The Appellate Divisions for the Second and Third Departments have held that the infancy tolling provisions of CPLR 208 are available to a plaintiff maintaining an action against a municipality, and that the provision of subdivision 2 of section 50-i Gen. Mun. of the General Municipal Law that "This section shall be applicable notwithstanding any inconsistent provisions of law, general, special or local, or any limitation contained in the provisions of any city charter", does not vary this result. ( Abbatemarco v. Town of Brookhaven, 26 A.D.2d 664; La Fave v. Town of Franklin, 20 A.D.2d 738.) We concur in these conclusions.
In Russo v. City of New York ( 258 N.Y. 344) the Court of Appeals held that there is a distinction between the statutory requirement for the timely service of notice of claim against a municipality and the limitation period for commencing an action against the municipality. The first, which is intended to give the municipality prompt notice of the accident and to extend to it an opportunity to make timely investigation, is not suspended during infancy; the latter is not a statute of limitation which runs during infancy, for the time of disability by reason of infancy is not a part of the time limited for the commencement of the action.
Nothing contained in subdivision 2 of section 50-i Gen. Mun. of the General Municipal Law compels a conclusion that this distinction has been obliterated. The statute reflects "only a legislative intent to supersede the numerous specific statutes that preceded section 50-i and not to eliminate the applicability of section 60 [now CPLR 208]. The legislative history and the phraseology utilized reveals no other purport" ( La Fave v. Town of Franklin, 20 A.D.2d 738). CPLR 208 is not "inconsistent" with the one-year and 90-day period fixed for commencing tort actions against municipalities; it is simply an ameliorative provision which relieves infants and others within its benefit from the harsh results which might otherwise follow from the disabilities there embraced. In Zeitler v. City of Rochester ( 32 A.D.2d 728) we recognized that subdivision 2 of section 50-i does not render inoperative all provisions of CPLR article 2 which would in effect permit the maintenance of an action against a municipality without service of process on it within the one-year and 90-day period prescribed by subdivision 1 of section 50-i. We now take this opportunity to express our concurrence with the Appellate Divisions of the Second and Third Departments and state that an infant is entitled to the tolling provisions of CPLR 208 in passing upon the timeliness under subdivision 1 of section 50-i Gen. Mun. of the General Municipal Law of an action against a municipality.

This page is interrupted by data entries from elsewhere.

DFT results

Crystal & Space group & System & Theory & Result \\
\hline
ordered WS$_{1.5}$Se$_{0.5}$ & P$\bar{6}$m2, #187 & $\mathrm{As_{S}}$ center (site 3 of 3), 1 of 18 replaced & PBE+D3(BJ) & lattice constant a 3.192 Å; lattice constant c 24.47 Å; mean distance from the doped site to its 3 nearest neighbours 2.543 Å; change in volume per atom 0.024 % \\
Cu$_2$ZnO$_4$ & Fddd, #70 & $\mathrm{Ga_{Zn}}$ center, 1 of 4 replaced & DFT-PBEsol & lattice constant a 7.661 Å; lattice constant b 7.685 Å; lattice constant c 10.34 Å; mean distance from the doped site to its 4 nearest neighbours 1.872 Å; change in volume per atom -0.214 % \\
Formula; Space group; Theory; V/N [Å³ per atom]
Sr₂Zn₂In₃Ga₃; C2, #5; DFT (r2SCAN); 23.4
MgZn2P2; P-3m1; DFT-PBEsol; 16.9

Calculated properties

- ZrNbC<sub>2</sub> (space group R-3m): r²SCAN volume per atom 12 Å³ per atom
- SiPN<sub>3</sub> (space group Cc): r²SCAN volume per atom 11 Å³ per atom
- ZrTi<sub>3</sub>N<sub>3</sub> (space group Cm): r²SCAN volume per atom 12 Å³ per atom
- Nb5MoB12 (space group Pmmm): r²SCAN volume per atom 9 Å³ per atom
- WMoTe<sub>2</sub>S<sub>2</sub> (space group Pmc2<sub>1</sub>): r²SCAN+rVV10 volume per atom 21 Å³ per atom
- BiInSe<sub>3</sub> (space group R3m): r²SCAN+rVV10 volume per atom 27 Å³ per atom
- W2Se3S (space group P3m1): r²SCAN+rVV10 volume per atom 20 Å³ per atom
- KCaHF2 (space group Pnma): r²SCAN volume per atom 17 Å³ per atom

First-principles data

Compound & Space group & Case & Theory & Remark & Result & experimental value \\
\hline
chalcopyrite silver gallium sulfide & I-42d & under uniaxial strain of +1.5% in the [001] direction, other dimensions fixed & r²SCAN & - & E(ε) − E(0) 1.190 meV/atom; uniaxial stress σ (positive in tension) 1.174 GPa & - \\
Ta3CN2 & Amm2 & - & GGA-PBEsol & - & λ 0.324; electron mean free path at 300 K 9.196 nm & - \\
HfTi2V6Mn3 & Immm & - & PET-OMat-S (machine-learned potential) & - & incompressibility 172 GPa & - \\
SrCaAuAs & F-43m & - & WC & - & theoretical VBM–CBM gap 0.35 eV & - \\
ZrNbN2 & P4/mmm & shear strain of +2.25% between the [110] and [001] directions & LDA & - & density of states within about 0.2 eV of the Fermi energy 0.438 states/eV per atom; average Fermi velocity 8.415 10⁵ m/s; E(ε) − E(0) 1.710 meV/atom; τ_shear 2.404 GPa & - \\
AlNi4Sb & F-43m & - & OFR2 & doubtful: it includes the strain energy of another functional's geometry & ΔEf -0.08 eV atom⁻¹ & - \\
1T-palladium diselenide & - & at 15 gigapascals & HSE06 & without LO-TO splitting & highest-frequency Γ mode without LO–TO splitting 266 cm^-1 & PdSe2 (orthorhombic puckered pentagonal layered, Pbca) at ambient pressure: highest zone-centre phonon 271.5 cm⁻¹ (300 K, Raman) \\
ordered In0.25Al0.75S & P6_3mc & - & HSE06+D3(BJ) & - & theoretical VBM–CBM gap 1.94 eV & - \\
Sc2YN3 & Immm & - & HSE06 & - & theoretical VBM–CBM gap 0.91 eV & - \\
ZnCd3O2S2 & C2 & - & r²SCAN+D3(BJ) & - & ΔEf -1.06 eV atom⁻¹ & - \\
Ag6Zn & C2/m & - & r²SCAN & - & min. optical phonon freq. at Γ (imag. as negative) 63.69 cm^-1 & - \\
SrCu2O2 & I4_1/amd & under uniaxial strain of +1.6% in the [110] direction, other dimensions fixed & GGA-PBEsol & - & static k value 15.5 & - \\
Computed values

Q: What does r²SCAN + spin-orbit coupling give for Cu2Sr2O5 (Pbam) (remark: The undoped crystal's own electrons and holes change the coefficient by 10 μV/K or more up to 10²¹ per cm³ at 300 K, up to 10²¹ at 600 K and up to 10²¹ at 900 K, and the second set's often at heavier doping and lower temperature too. Those values, of which some even have their sign reversed, hang on the overlap, and on giving electrons and holes the same relaxation time. r2SCAN can close a real gap. HSE06 gives these bands a gap of 0.29 eV)?
A: The S (undoped, 300 K) is -17 μV/K, the S (undoped, 600 K) is -26 μV/K and the S (undoped, 900 K) is -35 μV/K.

Task: estimate the r²SCAN + spin-orbit coupling result for Sr2SnTe3 (Immm) (remark: The undoped crystal's own electrons and holes change the coefficient by 10 μV/K or more up to 10¹⁸ per cm³ at 900 K, and the second set's often at heavier doping and lower temperature too. Those values hang on the gap, and on giving electrons and holes the same relaxation time. r2SCAN usually makes a gap too narrow. HSE06 gives these bands a gap of 1.56 eV).
Answer: intrinsic Seebeck coefficient along the a axis at 900 K -224 μV/K, intrinsic Seebeck coefficient along the b axis at 900 K -372 μV/K and Seebeck coefficient along c at zero doping and T = 900 K 635 μV/K

Q: What does HSE06 + spin-orbit coupling give for ordered In0.5Al0.5S (C2/c)?
A: The S (undoped, 600 K) is -197 μV/K and the S (undoped, 900 K) is -151 μV/K.

Task: estimate the HSE06 + spin-orbit coupling result for Cu4Al (P213).
Answer: S (undoped, 300 K) 1 μV/K, S (undoped, 600 K) 3 μV/K and S (undoped, 900 K) 3 μV/K

Task: estimate the r²SCAN + spin-orbit coupling result for PbZrO4 (I41md).
Answer: intrinsic Seebeck coefficient along the a axis at 900 K -577 μV/K and Seebeck coefficient along c at zero doping and T = 900 K -646 μV/K

Task: estimate the r²SCAN + spin-orbit coupling result for BiSnSr2P (P21/m) (remark: The undoped crystal's own electrons and holes change the coefficient by 10 μV/K or more up to 10¹⁹ per cm³ at 600 K and up to 10²⁰ at 900 K, and the second set's often at heavier doping and lower temperature too. Those values, of which some even have their sign reversed, hang on the gap, and on giving electrons and holes the same relaxation time. r2SCAN usually makes a gap too narrow. HSE06 gives these bands a gap of 0.40 eV).
Answer: thermoelectric power of the undoped crystal along its lowest-resistivity direction at 300 K -344 μV/K, thermoelectric power of the undoped crystal along its lowest-resistivity direction at 600 K -247 μV/K, thermoelectric power of the undoped crystal along its lowest-resistivity direction at 900 K -202 μV/K, intrinsic thermopower along the second most conductive direction at 300 K -434 μV/K, intrinsic thermopower along the second most conductive direction at 600 K -254 μV/K and intrinsic thermopower along the second most conductive direction at 900 K -195 μV/K

Task: estimate the HSE06 + spin-orbit coupling result for Pd3PtS4 (P42/m).
Answer: S (undoped, 600 K) -140 μV/K and S (undoped, 900 K) -120 μV/K

Task: estimate the r²SCAN + spin-orbit coupling result for BeAg2GeSe4 (I-4) (remark: The undoped crystal's own electrons and holes change the coefficient by 10 μV/K or more up to 10¹⁸ per cm³ at 900 K, and the second set's often at heavier doping and lower temperature too. Those values hang on the gap, and on giving electrons and holes the same relaxation time. r2SCAN usually makes a gap too narrow. HSE06 gives these bands a gap of 1.63 eV).
Answer: S (undoped, 600 K) -642 μV/K and S (undoped, 900 K) -437 μV/K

Formula; Space group; Case; Functional; Result
HfKCsF6; P3m1, #156; -1.2% isotropic strain within the (0001) plane; PBEsol; "energy relative to the unstrained cell 1.169 meV/atom; mean in-plane stress, positive in tension -0.592 GPa"
scandium aluminate; R3c, #161; +1% isotropic strain within the (0001) plane; MACE-MPA-0 (machine-learned potential); "energy relative to the unstrained cell 2.837 meV/atom; mean in-plane stress, positive in tension 4.492 GPa"
NbHf5C6; C2/m, #12; -2% isotropic strain within the (001) plane; MACE-MPA-0 (machine-learned potential); "energy relative to the unstrained cell 19.66 meV/atom; mean in-plane stress, positive in tension -13.04 GPa"
Cu2FeWSb2; P4mm, #99; +3% strain applied along the [110] axis; PET-OMat-S (machine-learned potential); "energy relative to the unstrained cell 6.741 meV/atom; uniaxial stress, positive in tension 4.274 GPa"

First-principles data

PET-OMAD-S (machine-learned potential) predicts that BaCuTiO4 in I4mm (at 8 GPa) has a volume of 11.8 Å³/atom.
DFT-PBEsol predicts that monoclinic InGa5N6 in Cm, no. 8 (-0.5% biaxial strain in the (001) plane) has a volume of 11.9 Å³/atom.
PET-OMat-S (machine-learned potential) predicts that orthorhombic ordered Sn0.5Si0.5O2 in Pmmm, no. 47 (at 10 GPa) has a volume of 10.0 Å³/atom.
PET-OMat-S (machine-learned potential) predicts that orthorhombic Ag2NiSn in Pmn21, no. 31 has a volume of 17.0 Å³/atom.
DFT-PBE predicts that orthorhombic tridymite (silica) in C2221, no. 20 (-3% uniaxial strain along [010]) has a volume of 15.6 Å³/atom. As measured, unstrained SiO2 (C2221) has a volume of 15.08 Å³/atom (diffraction).
PET-MAD-S 1.6 (machine-learned potential) predicts that orthorhombic NbWTi2O8 in Imm2, no. 44 (+2% uniaxial strain along [010]) has a volume of 11.1 Å³/atom.
PET-OMat-S+D3(BJ) (machine-learned potential) predicts that Janus SnSSe has a volume of 24.3 Å³/atom.
DFT-PBEsol predicts that half-Heusler ZrCoBi has a volume of 19.3 Å³/atom.
DFT-PBEsol gives orthorhombic MnCoNi2 in Pmmm, no. 47 (+0.5% biaxial strain in the (010) plane) a volume of 10.7 Å³/atom.
DFT-PBEsol gives tetragonal PbAl2ZrO6 in I-42m, no. 121 (at 10 GPa) a volume of 9.9 Å³/atom.
PET-OMat-S+D3(BJ) (machine-learned potential) predicts that rock-salt calcium sulfide has a volume of 22.4 Å³/atom. Experimentally, it has a volume of 23.03 Å³/atom (diffraction).
DFT-PBEsol predicts that rhombohedral ScInB2O6 in R-3, no. 148 (-2.4% uniaxial strain along [1-100]) has a volume of 10.2 Å³/atom.
DFT-PBE gives rhombohedral PbB2GeO6 in R-3, no. 148 (-1% biaxial strain in the (0001) plane) a volume of 11.3 Å³/atom.
PET-OMAD-S (machine-learned potential) gives Na3Hg2 in P4/mbm a volume of 27.6 Å³/atom. Experimentally, Na3Hg2 (P42/mnm) has a volume of 28.31 Å³/atom (diffraction).
rSCAN gives orthorhombic ordered InTe0.5S0.5 in Fmmm, no. 69 a volume of 30.2 Å³/atom.
SevenNet-l3i5 (machine-learned potential) gives monoclinic Ga6AlN7 in C2/m, no. 12 (+1% biaxial strain in the (100) plane) a volume of 9.6 Å³/atom.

When a Zn atom (bonded to 4 O; 3.78 Å from the defect) at interstitial H (charge -1; as H on metal; nearest metals Zn at 1.7 Å, Zn at 1.7 Å, In at 2.6 Å, Ga at 3.3 Å and Zn at 3.3 Å) in amorphous InGaZnO4 is calculated with DFT (r2SCAN) (remark: not checked against measurements; a learned potential made the glass; usually not the lowest form at this charge; without the cell's charged background, about 0.2 eV higher per unit of positive charge; with the core hole its sign may differ), the initial-state Zn 1s binding energy relative to the average for zinc in the defect-free film is 0.16 eV and the ΔEB(Zn 1s, initial state) with respect to the same site in the defect-free cell is 0.05 eV.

Calculated properties

compound; space group; theory; CIELAB lightness L*; redness (a*); CIE 1976 b* coordinate; CIE 1976 a,b chroma
Sc6GaTe3S2; C2/m; r2SCAN; 66; 4; 6; 7
Al3Pt2Rh; P4/mmm; r2SCAN; 72; 7; 2; 7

CaF2 (Pnma) was studied in HSE06@PBE, where its calculated energy band gap equals 9.61 eV. When CaF2 (fluorite, Fm-3m) is measured, the band gap is 12.0 eV.
CrReO4 (#215) was studied in r2SCAN+rVV10 (remark: doubtful: it includes the strain energy of another functional's geometry), where its E_form equals -1.55 eV per atom.
Within PBEsol, substitutional gallium on the platinum site in FePtNi (#156) (11.1% Ga-doped) is found to have a lattice constant a of 2.631 Å, a unit cell dimension c of 6.260 Å, an average bond length at the dopant site (12 nearest neighbors) of 2.633 Å and a change in average atomic volume of -0.620 %.
Sr2AuC(001) surface (#63) (thickness t = 7.5 Å) was studied in PBE, where its density of states within about 0.2 eV of the Fermi energy equals 1.328 states/eV per atom.
Within PBE, the (110) surface of ZrGeTe4 (Cmc21) (11.5 Å film) is found to have a surface energy γ of 0.51 J m⁻².
Within PBE, ordered PdGe0.5Si0.5 (#26) (remark: doubtful: it includes the strain energy of another functional's geometry) is found to have an E_form of -0.42 eV per atom.
A neutral gallium vacancy (site 2 of 2) in InGa2Al3N6 (#8) (36-site supercell) was studied in PW91, where its total spin magnetic moment of the cell equals 3 Bohr magnetons and its largest on-site spin moment equals 0.219 Bohr magnetons.
monoclinic InGaO3(100) surface (#12) (thickness t = 19.1 Å) was studied in PBEsol, where its surface energy γ equals 0.51 J m⁻².
zinc tin trioxide (ZnSnO3) (#72) was studied in rigid-ion Morse (force field) (remark: doubtful: it relaxed to a cell whose proportions differ from the given one's by over 8%), where its mean atomic volume equals 18.1 A^3/atom.
Substitutional indium on the germanium site in Cd3GeS4 (#160) (1 of 4 replaced) was studied in rSCAN (remark: doubtful: it includes the strain energy of another functional's geometry), where its ΔE_sub equals -0.72 eV.
A two-dimensional (2D) nanosheet of ZrSnS2Se2 (#6) (1-layer slab) was studied in r2SCAN+rVV10 (remark: doubtful: it includes the strain energy of another functional's geometry), where its E_form equals -0.98 eV per atom.
Within PBE, a two-dimensional (2D) nanosheet of MoSSe (#164) (1-layer slab) (remark: doubtful) is found to have a valence band maximum below the vacuum level of 6.04 eV.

First-principles data

LAK on r²SCAN geometries run on amorphous InGaZnO4 of low density (5.53 g/cm³), O atom (bonded to 2 In and 1 Ga at 1.88 to 2.09 Å), defect-free, quenched sample 6 (remark: such values missed their lab check; a learned potential made the glass) finished: quadrupole coupling C_Q of ¹⁷O = 4.72 MHz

{"formula": "TaBiO4", "sg": "Cmc21, No. 36", "xc": "r2SCAN", "calculated band-gap energy [eV]": 3.2, "measured": "TaBiO4 (P-1): band gap = 3.06 eV (powder, UV-vis diffuse reflectance)"}
{"formula": "VGe", "sg": "P213, No. 198", "xc": "HSE06", "calculated band-gap energy [eV]": 0.0}
{"formula": "ScZn3AlO6", "sg": "R3m", "xc": "HSE06", "calculated band-gap energy [eV]": 3.9}
{"formula": "AuYBa2O6", "sg": "P4/mmm, No. 123", "case": "P4/mmm order with 33% unlike pairs", "xc": "PBEsol", "calculated band-gap energy [eV]": 0.0}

formula	symmetry	theory	result
Ag5Cr2F12	C2/m	r2SCAN+U	elastic tensor component C46 3.8 GPa
Ti9SnO20	C2/m, monoclinic	DFT (r2SCAN)	elastic tensor component C11 427 GPa; elastic tensor component C12 144 GPa; elastic tensor component C13 131 GPa; elastic tensor component C22 383 GPa; elastic tensor component C23 90.3 GPa; elastic tensor component C33 336 GPa
chromium disulfide	R3m, rhombohedral	r2SCAN+rVV10	elastic tensor component C11 157 GPa; elastic tensor component C12 25.4 GPa; elastic tensor component C13 10.5 GPa; elastic tensor component C33 40.9 GPa; elastic tensor component C44 12.6 GPa; elastic tensor component C14 3.2 GPa
Mn2FeGe5	P-4n2, tetragonal	DFT (r2SCAN)	elastic tensor component C11 189 GPa; elastic tensor component C12 56.2 GPa; elastic tensor component C13 30.0 GPa; elastic tensor component C33 160 GPa; elastic tensor component C44 74.4 GPa; elastic tensor component C66 87.2 GPa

The case of Erickson v. Town of Henderson ( 30 A.D.2d 282) cited by appellant is not authority for reversal of the order being reviewed. There, this court was construing the provisions of section 50-i as they applied to a wrongful death action; there was no question of the applicability of CPLR 208 to an infant's action.
The order should be affirmed.
GOLDMAN, P.J., WITMER, GABRIELLI and BASTOW, JJ., concur.
Order insofar as appealed from, unanimously affirmed, with costs.